For its season finale, ‘American Masters,’ New Century Chamber Orchestra will be joined by the acclaimed Marcus Roberts Trio, for a collaboration that blends notated and improvised playing.  Daniel Hope and the NCCO have a lineup of works by Copland, Bernstein, Gershwin, and Samuel Barber, and will play four performances around the Bay Area, tonight through Sunday afternoon.

There’s more information at the New Century Chamber Orchestra website.

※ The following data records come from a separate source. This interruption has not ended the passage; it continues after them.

## stack with a mixed oxide of yttrium (75%) and germanium (25%) between amorphous SiO$_2$ and amorphous HfO$_2$
ML-r²SCAN results
remark: a learned potential made the glass; this method failed a lab check; the HfO2 is largely crystalline
ΔV$_{th}$: -0.306 V

## stack with a mixed oxide of sodium (75%) and bismuth (25%) between amorphous SiO$_2$ and amorphous HfO$_2$
ML-r²SCAN results
remark: a learned potential made the glass; this method failed a lab check; the HfO2 is largely crystalline
ΔV$_{th}$: -1.460 V

## amorphous SiO2/HfO2 with an oxide layer of 50% Lu and 50% Nd
ML-r²SCAN results
remark: a learned potential made the glass; this method failed a lab check; the HfO2 is largely crystalline
ΔV$_{th}$: -0.416 V

## amorphous SiO2/HfO2 with an oxide layer of 50% Ag and 50% Te
ML-r²SCAN results
remark: a learned potential made the glass; this method failed a lab check; the HfO2 is largely crystalline
ΔV$_{th}$: -0.912 V

## stack with a mixed oxide of polonium (75%) and bismuth (25%) between amorphous SiO$_2$ and amorphous HfO$_2$
ML-r²SCAN results
remark: a learned potential made the glass; this method failed a lab check; the HfO2 is largely crystalline
ΔV$_{th}$: -0.821 V

## stack with a mixed oxide of radium (50%) and indium (50%) between amorphous SiO$_2$ and amorphous HfO$_2$
ML-r²SCAN results
remark: a learned potential made the glass; this method failed a lab check; the HfO2 is largely crystalline
ΔV$_{th}$: -0.838 V

## amorphous SiO$_2$/HfO$_2$ gate stack with ZrO_x dipole layer
ML-r²SCAN results
remark: a learned potential made the glass; this method failed a lab check; the HfO2 is largely crystalline
ΔV$_{th}$: -0.091 V

## a-SiO$_2$/a-HfO$_2$ (Al oxide layer, 3.6×10¹⁴ cations cm⁻²)
ML-r²SCAN results
remark: a learned potential made the glass; this method failed a lab check; the HfO2 is largely crystalline
ΔV$_{th}$: 0.200 V

## stack with a mixed oxide of gadolinium (75%) and calcium (25%) between amorphous SiO$_2$ and amorphous HfO$_2$
ML-r²SCAN results
remark: a learned potential made the glass; this method failed a lab check; the HfO2 is largely crystalline
ΔV$_{th}$: -0.592 V

## stack with a mixed oxide of phosphorus (50%) and zirconium (50%) between amorphous SiO$_2$ and amorphous HfO$_2$
ML-r²SCAN results
remark: a learned potential made the glass; this method failed a lab check; the HfO2 is largely crystalline
ΔV$_{th}$: -0.293 V

## stack with a mixed oxide of scandium (75%) and calcium (25%) between amorphous SiO$_2$ and amorphous HfO$_2$
ML-r²SCAN results
remark: a learned potential made the glass; this method failed a lab check; the HfO2 is largely crystalline
ΔV$_{th}$: -0.333 V

## stack with a mixed oxide of molybdenum (50%) and gallium (50%) between amorphous SiO$_2$ and amorphous HfO$_2$
ML-r²SCAN results
remark: a learned potential made the glass; this method failed a lab check; the HfO2 is largely crystalline
ΔV$_{th}$: -0.017 V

Marcus Roberts says Gershwin, who had one foot in jazz, and one foot in the classical music world, is an ideal meeting place for players from both traditions. And he was both a composer and improviser, like Roberts. “Any chance I get to explore more of his stuff, it’s really allowed me to find an authentic way to collaborate with classical musicians, because I know what he was after, and I have an understanding of what is possible integrating the two art forms through his music.” Then, there are the tunes themselves: “There’s a lot of joy in Gershwin’s music. It’s really fun music. And also, It deals with the roots of American culture, which is why jazz musicians, we’ve always enjoyed improvising on his melodies and themes. Because somehow they just work in jazz very easily.” The members of New Century will be playing notated arrangements, but the trio will be (during their solos) improvising. “That’s what makes jazz music special. The inspiration that the subconscious can bring into conscious knowledge is incredible and unlimited… We might have an intellectual idea of what we plan to do, but [drummer] Jason [Marsalis] might do something or [bassist] Rodney [Jordan] might do something, or something could just happen in the music that completely takes you off into a different direction spontaneously.” They played with Daniel Hope and his other group, the Zurich Chamber Orchestra at the Savannah Music Festival, and enjoyed the musical bonding across genres. “We’re just trying to find a way to tastefully integrate what we do, so that there’s not such a sense of separateness with art. I still feel like there’s too much of that. And my goal is just to introduce people to where jazz can function in any kind of music that has that openness, where we can bring it in.”